What is your experience on this? Have you experience a change in attitude towards foreign investment?

Corporate Social Responsibility (CSR) and Labour Law Violations… Can Entrepreneurs and SMEs really do anything about it?

A few weeks back I started drafting a post about CSR and Labour Law Violations. The CSR topic is never off the table and at that time there were two triggers to this blog post idea. Apple had made it news again. I had been reading about it in local newspapers (Shanghai Daily_among others “Apple suppliers defy labor laws” 02/03/2010- sorry can’t provide link) and in some of the blogs I subscribe to. I especially recommend a very good post by All Roads Lead to China (Did Anyone Learn anything from Nike?).

The second trigger was an anecdote I heard from somebody connected to a big multinational settled in China that prides itself in taking CSR very seriously.  A Chinese employee was sent to a trade show looking for an item for a one-off promotion, so no big volumes involved. And, surprise, surprise! She just couldn’t find a supplier who would accept a written commitment to their CSR policy!

So, I started wondering, if big companies with enough negotiating power to impose their CSR standards clearly have problems keeping track of what their suppliers do or just can’t impose their terms unless they are backed by big purchase volumes… Is there anything entrepreneurs or SMEs can do?

I checked with a few entrepreneurs. The feedback was, as expected, not too encouraging. When you are struggling to start up a business, CSR may not be in your check list. For those who had given it a second thought, the feedback was that they had only encountered law-abiding factories…but that somehow did not feel too realistic to me…so my post got stuck there.

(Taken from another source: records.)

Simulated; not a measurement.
{"formula": "Ni2NbAl", "space_group": "Fm-3m", "property": "relaxed structure and formation energy", "method": {"name": "r²SCAN", "program": "dft", "known_error": "On alloys and other crystals with few anions or none in our tests, it missed measured formation enthalpies by 0.05 eV per atom and volumes by 1.5% on average."}, "notes": ["A learned potential took the relaxation's first steps, and DFT finished it. No distortion of lower symmetry was looked for, except any that an order of spins or orbitals brings, so the crystal may be unstable against one.", "The hull is built from a list of measured and predicted phases of these elements, in the same method. Most of those were relaxed by a learned potential and then loosely by DFT, which in a few left the potential's cell as it was.", "In our tests the cohesive energies of 22 transition metals missed by 0.4 eV per atom on average, and a compound carries its elements' errors in proportion.", "The states at the Fermi level are averaged over about 0.1 eV.", "A real form can lie above another if it is made at high pressure or temperature. DFT can also misrank two forms, as r²SCAN puts rutile above anatase, and hcp Co above bcc."], "values": {"formation_energy_eV_per_atom": -0.451, "energy_above_hull_meV_per_atom": 19, "cohesive_energy_eV_per_atom": 5.28, "band_gap_eV": 0.0, "states_at_fermi_level_per_eV_per_atom": 0.54, "unenhanced_sommerfeld_coefficient_mJ_per_K2_per_mol_of_atoms": 1.28, "density_g_per_cm3": 7.49, "volume_Å3_per_atom": 13.15, "magnetic_order": "none", "dimensions_of_bonding": 3, "is_polar": false, "nearest_neighbours_Å": {"Ni–Al": 2.58, "Ni–Nb": 2.58}, "neighbours": {"Ni": "4 Nb at 2.58 Å, 4 Al at 2.58 Å and 6 Ni at 2.97 Å", "Nb": "8 Ni at 2.58 Å and 6 Al at 2.97 Å", "Al": "8 Ni at 2.58 Å and 6 Nb at 2.97 Å"}, "lowest_mixture_of_other_formulas": [{"formula": "NbNiAl", "space_group": "Imma", "share_of_atoms": 0.5, "formation_energy_eV_per_atom": -0.497, "structure_is_from": "Alexandria"}, {"formula": "NbNi3", "space_group": "Pmmn", "share_of_atoms": 0.333, "formation_energy_eV_per_atom": -0.281, "structure_is_from": "the Materials Project"}, {"formula": "NiAl", "space_group": "Pm-3m", "share_of_atoms": 0.167, "formation_energy_eV_per_atom": -0.676, "structure_is_from": "the Materials Project"}], "energy_above_that_mixture_meV_per_atom": 4}, "measured": ["Measurements find no magnetic order (quoted by Sreenivasa Reddy et al., arXiv:1603.01104, 2016).", "The measured Debye temperature is 280 K (quoted by Sreenivasa Reddy et al., Journal of Physics Condensed Matter, 2016).", "The measured electron–phonon coupling is 0.52 (quoted by Sreenivasa Reddy and Kanchana, Journal of Alloys and Compounds, 2014).", "The measured superconducting critical temperature is 2.15 K (quoted by Sreenivasa Reddy et al., arXiv:1603.01104, 2016).", "The measured Sommerfeld coefficient is 8 mJ/K² per mole of formula units (quoted by Sreenivasa Reddy et al., arXiv:1603.01104, 2016).", "Another published value of the Sommerfeld coefficient is 11.03 mJ/K² per mole of formula units (quoted by Sreenivasa Reddy et al., arXiv:1603.01104, 2016).", "Measured: Sommerfeld coefficient 2 mJ/(K²·mol of atoms) (Heusler).", "Measured: Sommerfeld coefficient 2.737 mJ/(K²·mol of atoms) (Heusler)."], "structure": {"cell": {"a": 5.948}, "sites": [["Ni", "8c", 0.25, 0.25, 0.25], ["Nb", "4a", 0, 0, 0], ["Al", "4b", 0.5, 0.5, 0.5]], "relaxed_in": "r²SCAN", "before_relaxation": {"source": "a calculated one from the Materials Project", "space_group": "Fm-3m", "cell": {"a": 5.961}, "sites": [["Ni", "8c", 0.25, 0.25, 0.25], ["Nb", "4a", 0, 0, 0], ["Al", "4b", 0.5, 0.5, 0.5]]}}, "notes_on_the_results": {"notes": ["The formation energy is relative to ferromagnetic fcc Ni, bcc Nb and fcc Al.", "The crystal lies 19 meV per atom above another structure of this formula, one from Alexandria in space group P6_3/mmc. That structure has a formation energy of −0.470 eV per atom and 13.4 Å³ per atom, and is listed with 8 atoms in its primitive cell. On its own mesh of k-points, that structure's gap is zero in r²SCAN (a full calculation may find another magnetic order).", "The relaxed crystal is itself among the listed phases, one from the Materials Project, and the Materials Project or the COD lists a sample in its space group.", "No lower state came from starting with parallel or opposed spins."]}, "run_times": {"relaxation_and_ground_state": ["r²SCAN single point, 16 runs: from 1 s (4 atoms, 9×9×9 k-mesh, light settings) to 32 s (8 atoms, 432 k-points, spin-polarised, light settings) on 4 vCPUs, summing to 3.5 min.", "r²SCAN relaxation, 2 runs (4 atoms, 4 steps): 6 s (9×9×9 k-mesh) and 27 s (16×16×16 k-mesh) on 4 vCPUs.", "r²SCAN single point with band energies (4 atoms, 1,024 k-points, bands at 145 k-points): 4 s on 4 vCPUs (AMD EPYC).", "Together these used 17 vCPU-minutes."]}}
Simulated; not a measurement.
{"formula": "C36H36Fe2O2S2Sn", "space_group": "P1", "property": "effective masses", "method": {"name": "r²SCAN+rVV10 without spin–orbit coupling or phonons, as the bare bands' conductivity masses, averaged over each edge's carriers at 300 K", "program": "The DFT code and BoltzTraP2 26.3.1"}, "notes": ["A carrier's mass is the harmonic mean over directions.", "The distance to the next band is the least at one k-point, among the states within 0.1 eV of the edge.", "A density-of-states mass gives the effective density of states at 300 K, and can lie under the conductivity mass where a band isn't parabolic.", "Spin–orbit coupling on its heavy atoms can change the masses markedly.", "Values are capped at 50 mₑ. A heavier mass is only rough, and the interpolation's noise can make it far too light.", "Coordinates of k are in the reciprocal axes of the conventional cell.", "The remaining notes are on the crystal's structure and ground state.", "In a crystal of molecules, the gap in r²SCAN+rVV10 was typically 35 to 45% narrower than by G₀W₀ in our tests."], "caution": "Some of these results are doubtful; see the notes after them.", "values": {"electron_mass_mₑ": 15, "electron_masses_by_direction_mₑ": {"at 13° from b": 7.1, "at 16° from a": 20, "at 17° from the normal to the ab plane": "over 50"}, "electron_density_of_states_mass_mₑ": 9.0, "effective_density_of_conduction_states_at_300_K_per_cm3": 6.8e+20, "conduction_bottom_at": "zone-boundary point k = (0, 0, 0.5)", "distance_to_the_next_conduction_band_eV": 0.04, "hole_mass_mₑ": "over 50", "hole_masses_by_direction_mₑ": {"along a": "over 50", "at 8° from c": "over 50", "at 4° from the normal to the ac plane": "over 50"}, "hole_density_of_states_mass_mₑ": 19, "effective_density_of_valence_states_at_300_K_per_cm3": 2e+21, "valence_top_at": "zone-boundary point k = (0.5, 0.5, 0)", "distance_to_the_next_valence_band_eV": 0.02}, "structure": {"cell": {"a": 7.497, "b": 10.729, "c": 10.691, "alpha": 64.36, "beta": 83.87, "gamma": 76.55}, "sites": [["Fe", "1a", -0.007, 0.0041, -0.0013], ["Fe", "1a", 0.3901, 0.1693, 0.3728], ["Sn", "1a", 0.1798, 0.2353, 0.681], ["H", "1a", 0.009, 0.1982, 0.4086], ["H", "1a", 0.1229, 0.5743, 0.8835], ["H", "1a", 0.1021, 0.7131, 0.0744], ["H", "1a", 0.1437, 0.378, 0.1713], ["H", "1a", 0.1693, 0.4653, 0.731], ["H", "1a", 0.188, 0.3123, 0.8911], ["H", "1a", 0.2218, 0.9374, 0.4774], ["H", "1a", 0.2555, 0.8307, 0.204], ["H", "1a", 0.3207, 0.0775, 0.0141], ["H", "1a", 0.3294, 0.593, 0.5651], ["H", "1a", 0.3846, 0.3483, 0.7836], ["H", "1a", 0.4365, 0.2253, 0.092], ["H", "1a", 0.4469, 0.5155, 0.9027], ["H", "1a", 0.4266, 0.5202, 0.0661], ["H", "1a", 0.4812, 0.9548, 0.2812], ["H", "1a", 0.462, 0.7803, 0.8978], ["H", "1a", 0.5061, 0.9735, 0.6335], ["H", "1a", 0.5496, 0.6917, 0.633], ["H", "1a", 0.5905, 0.3848, 0.0399], ["H", "1a", 0.6835, 0.3072, 0.2642], ["H", "1a", 0.6824, 0.5761, 0.2265], ["H", "1a", 0.6772, 0.1223, 0.8299], ["H", "1a", 0.6746, 0.892, 0.0743], ["H", "1a", 0.6863, 0.9352, 0.8028], ["H", "1a", 0.7562, 0.0278, 0.4254], ["H", "1a", 0.8249, 0.8024, 0.5682], ["H", "1a", 0.8151, 0.3552, 0.6451], ["H", "1a", 0.8451, 0.2966, 0.8701], ["H", "1a", 0.8409, 0.9279, 0.2636], ["H", "1a", 0.8589, 0.1988, 0.6173], ["H", "1a", 0.8988, 0.4173, 0.9866], ["H", "1a", 0.905, 0.6708, 0.2975], ["H", "1a", 0.9159, 0.3583, 0.4876], ["H", "1a", 0.9685, 0.6365, 0.6065], ["H", "1a", 0.9507, 0.1749, 0.1389], ["H", "1a", 0.9864, 0.7736, 0.443], ["C", "1a", 0.1236, 0.1701, 0.3491], ["C", "1a", 0.1329, 0.9083, 0.8826], ["C", "1a", 0.1475, 0.8121, 0.0269], ["C", "1a", 0.1951, 0.2652, 0.2234], ["C", "1a", 0.2056, 0.0302, 0.8584], ["C", "1a", 0.237, 0.355, 0.784], ["C", "1a", 0.2338, 0.0318, 0.3846], ["C", "1a", 0.2304, 0.8732, 0.094], ["C", "1a", 0.2654, 0.0051, 0.9918], ["C", "1a", 0.3497, 0.1849, 0.1814], ["C", "1a", 0.3731, 0.0411, 0.2812], ["C", "1a", 0.3998, 0.2074, 0.5436], ["C", "1a", 0.4573, 0.6076, 0.5088], ["C", "1a", 0.4593, 0.3146, 0.4201], ["C", "1a", 0.4984, 0.5712, 0.3977], ["C", "1a", 0.5204, 0.0771, 0.5566], ["C", "1a", 0.5252, 0.4964, 0.9923], ["C", "1a", 0.5821, 0.6632, 0.546], ["C", "1a", 0.6116, 0.2528, 0.3584], ["C", "1a", 0.6067, 0.7346, 0.8977], ["C", "1a", 0.6506, 0.1049, 0.4451], ["C", "1a", 0.6554, 0.5986, 0.3175], ["C", "1a", 0.6641, 0.5879, 0.9467], ["C", "1a", 0.7314, 0.1038, 0.9275], ["C", "1a", 0.7471, 0.6824, 0.4733], ["C", "1a", 0.7297, 0.9829, 0.0564], ["C", "1a", 0.7321, 0.8216, 0.8438], ["C", "1a", 0.7792, 0.6534, 0.3563], ["C", "1a", 0.8204, 0.1969, 0.9486], ["C", "1a", 0.8169, 1.0023, 0.1569], ["C", "1a", 0.8515, 0.531, 0.946], ["C", "1a", 0.8736, 0.1342, 0.0906], ["C", "1a", 0.8884, 0.728, 0.5238], ["C", "1a", 0.9093, 0.2929, 0.5983], ["C", "1a", 0.9168, 0.7629, 0.8382], ["C", "1a", 0.9784, 0.6177, 0.8905], ["O", "1a", 0.1767, 0.4963, 0.444], ["O", "1a", 0.2386, 0.7853, 0.7138], ["S", "1a", 0.0725, 0.8764, 0.7457], ["S", "1a", 0.3418, 0.4943, 0.3516]], "relaxed_in": "r²SCAN+rVV10", "starting_structure": "a measured one from the Crystallography Open Database"}, "ground_state": {"method": "r²SCAN+rVV10", "program": "dft", "energy_above_hull_meV_per_atom": 241, "magnetic_order": "none"}, "notes_on_the_results": {"notes": ["Electrons, whose edge lies at the zone-boundary point k = (0, 0, 0.5): 7.13 mₑ at 13° from b, 20.2 at 16° from a and 73 at 17° from the normal to the ab plane, with a harmonic mean of 14.7. Their density-of-states mass, with all bands and valleys, is 9.01 mₑ. At the edge's own wavevector, the next band lies 0.13 eV higher. Among the states within 0.1 eV of the edge, that vertical distance falls to about 0.04 eV.", "Holes, whose edge lies at the zone-boundary point k = (0.5, 0.5, 0): 58 mₑ along a, 980 at 8° from c and 4000 at 4° from the normal to the ac plane, with a harmonic mean of 160. Their density-of-states mass, with all bands and valleys, is 18.6 mₑ. At the edge's own wavevector, the next band lies 0.05 eV lower. Among the states within 0.1 eV of the edge, that vertical distance falls to about 0.02 eV.", "HSE06 puts the conduction bottom near k = (0.33, 0.25, −0.17), so the electrons' masses may differ from these.", "HSE06 puts the valence top near k = (0.33, 0.25, −0.17), so the holes' masses may differ from these."], "on_the_method": {"known_error": "We have no test on crystals of molecules or on bands as narrow as its electrons' and holes', whose masses depend strongly on the functional, and whose real carriers often hop as small polarons."}}, "run_times": {"this_property": ["r²SCAN+rVV10 single point with band energies, 5 runs (79 atoms, 12 k-points): from 27 s (bands at 1 k-point) to 4.8 min (bands at 213 k-points) on 16 vCPUs (Intel Xeon), summing to 13 min.", "BoltzTraP2, band interpolation and Boltzmann transport (79 atoms, 12 bands, 215 irreducible k-points): 3 s on 4 vCPUs (AMD EPYC).", "Together these used 3.4 vCPU-hours."]}}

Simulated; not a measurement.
{"formula": "Gd3Al5O12", "space_group": "Ia-3d", "property": "surface energy and band edges", "of": {"face": "(1 1 0)", "termination": "half a plane of Al, with O at 0.15 Å beneath it as cut"}, "method": {"name": "r²SCAN on a slab, with HSE06 for the band edges that are marked so", "program": "dft", "known_error": "Magnets with a gap are untested, and on ten faces of other crystals ionisation energies were on average 0.8 eV too low in r²SCAN and 0.4 eV off in HSE06, and up to 1.7 and 1.1 too low."}, "notes": ["The slab was started in the crystal's magnetic order, and no other was tried at the face.", "The band edges are the crystal's own, and leave out the face's states in the gap.", "The moments are sizes, for each element's outermost atoms, however deep those lie. Each is within a sphere whose radius is about 0.4 of its atom's shortest bond, so a change in that bond at the face changes the value by that alone.", "The cut leaves half of one plane on each side, and a face that ends in a whole plane can have very different values.", "The cut breaks 15.4 Al–O (1.77 to 1.93 Å) and 7.7 Gd–O (2.34 to 2.48 Å) bonds per nm², for the two new faces together.", "The slab's atoms weren't shaken in DFT, so any distortion that orders the orbitals at the face may have been missed. In our tests with a U on six faces whose ions have a choice of orbitals, shaking lowered two surface energies, by 12 and 23%.", "The slab is bare and stoichiometric. A learned potential (PET-OMat, with Tb for Gd) chose its cut and starting positions, from which r²SCAN relaxed it, with its middle held. A reconstruction may have been missed.", "The remaining notes are on the crystal's structure and ground state.", "The gap in r²SCAN is typically 20 to 30% too narrow, by our tests.", "r²SCAN can choose the wrong magnetic order, or give one to a crystal that really has none."], "caution": "Some of these results are doubtful; see the notes after them.", "values": {"surface_energy_J_per_m2": 1.79, "ionisation_energy_eV": 7.2, "electron_affinity_eV": 2.39, "ionisation_energy_hse06_eV": 8.01, "electron_affinity_hse06_eV": 2.02, "gap_at_face_eV": 3.81, "filled_surface_states_above_valence_top_eV": 0.74, "empty_surface_states_below_conduction_bottom_eV": 0.27, "tensile_surface_stress_averaged_over_directions_N_per_m": -1.4, "outer_atoms_move_out_from_slab_middle_A": {"Al": {"least": -1.46, "greatest": -0.3}}, "moment_within_spheres_of_topmost_atoms_μB": {"Gd": 6.79}, "their_moment_within_spheres_in_the_crystal_μB": {"Gd": 6.87}}, "structure": {"cell": {"a": 12.107}, "sites": [["Gd", "24c", 0.125, 0, 0.25], ["Al", "16a", 0, 0, 0], ["Al", "24d", 0.375, 0, 0.25], ["O", "96h", 0.0317, 0.049, 0.6483]], "relaxed_in": "r²SCAN", "starting_structure": "a calculated one from the Materials Project", "slab": {"atoms": 240, "thickness_A": 25.7, "surface_cell": {"a": 10.48, "b": 10.48, "gamma": 109.5}}}, "ground_state": {"method": "r²SCAN", "program": "dft", "energy_above_hull_meV_per_atom": 0, "magnetic_order": "antiferromagnetic", "kind_of_order_is_decided_in_this_method": false}, "notes_on_the_results": {"notes": ["Relaxing forms new Al–O bonds of 1.73 Å in place of severed ones.", "It moves O atoms by up to 2.3 Å, so the values are of a face that has rearranged, and may no longer end as it was cut.", "Another cut of this face, which the learned potential puts about as low or lower, wasn't calculated to the end or failed a check.", "The remaining notes are on the crystal's structure and ground state.", "The magnetic order is undecided, since the lowest states are too close to rank with confidence.", "The gap depends on the order: in r²SCAN and on the same k-points, another state, with a net moment of 7.0 μB per formula unit, has a gap that is 0.13 eV narrower."]}, "run_times": {"this_property": ["The learned potential PET-OMat, first guess at the structure, which DFT may not use (80 atoms): 14 s on 4 vCPUs (AMD EPYC).", "The learned potential PET-OMat, screening and relaxations of candidate slabs, 4 runs: from 8 s (at most 96 atoms) to 6.3 min (at most 200 atoms, 1 face) on 16 vCPUs, summing to 12 min.", "r²SCAN single point, 8 runs (spin-polarised): from 52 s (80 atoms, 12 k-points) to 11 min (240 atoms, 4 k-points, cell with vacuum) on 16 vCPUs (AMD EPYC), summing to 40 min.", "r²SCAN single point, 5 runs (spin-polarised): from 8.0 min (80 atoms, 288 k-points) to 83 min (240 atoms, 36 k-points, cell with vacuum) on 32 vCPUs, summing to 3.1 h.", "r²SCAN relaxation in a fixed cell, 2 runs (4 k-points, spin-polarised, cell with vacuum): 12 min (160 atoms, 21 steps) and 12 min (240 atoms, 7 steps) on 16 vCPUs (AMD EPYC).", "r²SCAN single point with band energies, 2 runs (spin-polarised): 28 s (80 atoms, 2×2×2 k-mesh, bands at 1 k-point) and 18 min (240 atoms, 4 k-points, bands at 14 k-points, cell with vacuum) on 16 vCPUs (AMD EPYC).", "HSE06 single point with band energies (80 atoms, 2×2×2 k-mesh, bands at 1 k-point, spin-polarised): 2.2 min on 32 vCPUs (Intel Xeon).", "HSE06 single point (160 atoms, 4 k-points, spin-polarised, cell with vacuum): 9.2 h on 32 vCPUs (Intel Xeon).", "Together these used 422 vCPU-hours.", "These runs were for 4 cuts of its faces together."]}}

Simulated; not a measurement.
{"property": "how strain changes a point defect's energies", "host": "germanium", "formula": "Ge", "defect": "P on a site of Ge", "symbol": "P_Ge", "method": "Plane-wave PAW DFT, in a supercell of 256 sites with one k-point away from Γ, Gaussian smearing of 0.01 eV and no symmetry, at 0 K and without vibrations, dispersion or spin–orbit coupling. Each charge starts from its own lowest site, structure and spin, which a search of many sites, rebonded shapes and random moves had found in r²SCAN and HSE06, without strain and with an older build. HSE06 relaxed the atoms to 0.005 eV/Å without strain, and to 0.01 at each strain of the series. DD-r²SCAN and r²SCAN each moved the atoms again, without strain. Each method has its own lattice and elastic constants, and its cutoff's middle is 390 eV in HSE06, 450 eV in DD-r²SCAN and 450 eV in r²SCAN. DD-r²SCAN is a dielectric-dependent global hybrid on r²SCAN, whose 5.8% of exact exchange is the inverse of r²SCAN's optical permittivity. Each relaxed cell was searched for lower electronic states. A strained one starts from the unstrained structure and magnetic order, so another form may come lower under strain. Dipoles come from the stress less the perfect supercell's, averaged over the defect's own symmetry. Charged formation energies have Kumagai and Oba's correction, with r²SCAN's static permittivity and its slope in the strain. Their dipoles take the band edge's own slope, in place of the program's estimated offset.", "known_error": "Against measurements, and as a share of their mean size, HSE06 missed the volumes of 12 dopants in Si, Ge, GaAs and diamond by 20% on average, the pressure shifts of 16 levels in Si, Ge, GaAs and InP by 19%, and the traceless dipoles of 6 defects in Si and diamond by 26%, with every clear sign right. Most of those levels' shifts are largely the band's own. No other host was checked, and so no oxide or nitride.", "definitions": "Strain and stress are positive in tension. The conventional cell's a lies along x and its b in the plane of x and y, and tensors are listed as xx, yy, zz, yz, xz and xy. The elastic dipole is minus the formation energy's slope in the strain, with the atoms' chemical potentials fixed. The relaxation volume is that energy's slope in the pressure, where 1 Å³ is 6.24 meV/GPa. It's the crystal's change of volume at a fixed number of sites. A charged defect's values depend on where its electrons go, and have the Fermi level tied to the valence band's top unless they name the conduction band. Where a strain splits either edge, dipoles and slopes take its mean, while the series takes the highest valence state and the lowest conduction one. Germanium's gap and conduction edge are taken at L, as in the real crystal, though a method can put Γ lower. Under biaxial strain the crystal is a film on the named plane with a free face, and under uniaxial stress a bar along the named direction with free sides, both by linear elasticity.", "notes": [], "host_crystal": {"space_group": "Fd-3m", "a_b_c_Å": {"HSE06": [5.686, 5.686, 5.686], "DD-r²SCAN": [5.667, 5.667, 5.667], "r²SCAN": [5.676, 5.676, 5.676]}, "volume_per_atom_Å3": {"HSE06": 22.98, "DD-r²SCAN": 22.75, "r²SCAN": 22.86}, "bulk_modulus_GPa": {"HSE06": 72, "DD-r²SCAN": 74, "r²SCAN": 72}, "elastic_constants_in_HSE06_GPa": {"C11": 128, "C12": 44, "C44": 68}, "band_gap_eV": {"HSE06": 0.74, "DD-r²SCAN": 0.67, "r²SCAN": 0.43}, "gap_under_pressure_meV_per_GPa": {"HSE06": 50.6, "DD-r²SCAN": 48.3, "r²SCAN": 46.5}, "dipole_to_add_per_unit_charge_for_the_conduction_band_in_HSE06_eV": [3.7, 3.7, 3.7, 0.0, 0.0, 0.0]}, "states": [{"charge": 1, "net_spin_μB": 0, "structure_in_HSE06": {"point_group_within_0.04_Å": "-43m", "in_words": "One P has 4 Ge at 2.43 Å, and lies on a site of Ge, which in the perfect crystal has 4 neighbours at a mean 2.46 Å.", "nearest_atoms_Å": ["P 0.00 0.00 0.00", "Ge 1.40 -1.40 -1.40", "Ge -1.40 1.40 -1.40", "Ge -1.40 -1.40 1.40", "Ge 1.40 1.40 1.40"]}, "Bader_charges_and_volumes_in_HSE06": "P -0.69 e and 25.2 Å³", "elastic_dipole_eV": {"HSE06": [-1.6, -1.6, -1.6, 0.0, 0.0, 0.0], "DD-r²SCAN": [-1.4, -1.4, -1.4, 0.0, 0.0, 0.0], "r²SCAN": [-1.3, -1.3, -1.3, 0.0, 0.0, 0.0]}, "relaxation_volume_Å3": {"HSE06": -3.6, "DD-r²SCAN": -3.1, "r²SCAN": -2.9}, "relaxation_volume_with_the_Fermi_level_at_the_conduction_band_Å3": {"HSE06": 4.5, "DD-r²SCAN": 4.7, "r²SCAN": 4.5}, "slopes_of_the_formation_energy": {"meV_per_%_of_biaxial_strain": {"(0 0 1)": {"HSE06": 21, "DD-r²SCAN": 18, "r²SCAN": 17}}, "meV_per_%_of_strain_under_uniaxial_stress": {"[1 1 0]": {"HSE06": 10, "DD-r²SCAN": 9, "r²SCAN": 8}}}}], "agreement_of_the_methods": "Each of the defect's volumes and slopes has 3 methods. Of the 4 that aren't close to zero, they agree on every sign, and their range is a median 20% of the largest size.", "series_in_HSE06": {"hydrostatic_pressure": {"volume_change_%": [-1.5, 0.0, 1.5], "pressure_GPa": [1.13, 0.0, -1.04], "band_gap_eV": [0.796, 0.74, 0.686], "charge_+1": {"change_in_formation_energy_meV": [-26, 0, 25], "the_same_at_the_conduction_band_meV": [30, 0, -30], "mean_distance_from_P_to_its_4_nearest_Ge_Å": [2.417, 2.429, 2.441]}}, "biaxial_strain_on_(0 0 1)": {"strain_%": [-2.0, -1.0, 0.0, 1.0, 2.0], "stress_GPa": [-3.05, -1.47, 0.0, 1.36, 2.62], "volume_change_per_unit_strain": 1.3, "band_gap_eV": [0.715, 0.735, 0.74, 0.598, 0.45], "rise_of_the_valence_top_beyond_its_mean_slope_meV": [101, 48, 0, 91, 179], "what_spin–orbit_coupling_would_add_to_that_rise_meV": [1, 0, 0, -35, -54], "charge_+1": {"change_in_formation_energy_meV": [52, 25, 0, 111, 217], "the_same_at_the_conduction_band_meV": [27, 20, 0, -31, -74], "mean_distance_from_P_to_its_4_nearest_Ge_Å": [2.407, 2.418, 2.429, 2.441, 2.452]}}, "uniaxial_stress_along_[1 1 0]": {"strain_%": [-1.0, 0.0, 1.0], "stress_GPa": [-1.42, 0.0, 1.35], "volume_change_per_unit_strain": 0.64, "band_gap_eV": [0.639, 0.74, 0.616], "rise_of_the_valence_top_beyond_its_mean_slope_meV": [68, 0, 44], "what_spin–orbit_coupling_would_add_to_that_rise_meV": [-27, 0, -12], "charge_+1": {"change_in_formation_energy_meV": [57, 0, 54], "the_same_at_the_conduction_band_meV": [-45, 0, -71], "mean_distance_from_P_to_its_4_nearest_Ge_Å": [2.424, 2.429, 2.435]}}}, "run_times": ["HSE06 relaxation and search for lower states of the perfect supercell, in the DFT code (256 atoms): 84 s on one H200.", "HSE06 relaxation and search for lower states, in the DFT code (256 atoms): 90 s on one H100.", "HSE06 relaxations and searches for lower states under strain of the perfect supercell, in the DFT code, 3 runs (256 atoms): 146 to 266 s each on one H200.", "HSE06 relaxations and searches for lower states under strain, in the DFT code (256 atoms): 601 s on one H200.", "DD-r²SCAN relaxation and search for lower states of the perfect supercell, in the DFT code (256 atoms): 108 s on one H200.", "DD-r²SCAN relaxation and search for lower states, in the DFT code (256 atoms): 97 s on one H200.", "r²SCAN relaxation and search for lower states of the perfect supercell, in the DFT code (256 atoms): 252 s on 32 vCPUs (AMD EPYC).", "r²SCAN relaxation and search for lower states, in the DFT code (256 atoms): 264 s on 32 vCPUs (AMD EPYC)."]}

Today I decided to resurrect it because “I’ve seen light at the end of the tunnel”… or maybe just a tiny flash of light. I’ve come across a press release by AsiaInspection which shares some promising figures and insights based on 9.500 inspections they performed during the last quarter of 2009. Their article is titled “Importing Nations Leading China to Social Responsibility” and it highlights the fact that the Social Audits they were commissioned grew 75% during Q4 09 …The article is not clear, though, on how many of those 9.500 inspections were actually Social Audits (and I fear, most of those inspections would be shipment and production inspections), but a positive trend of that magnitude is still good news.

So now that I’ve recovered my enthusiasm, I will make a point to follow up on what the profile of these companies requesting social audits is and whether we can also find in the list committed entrepreneurs and SMEs.

Do you have some insights on this topic?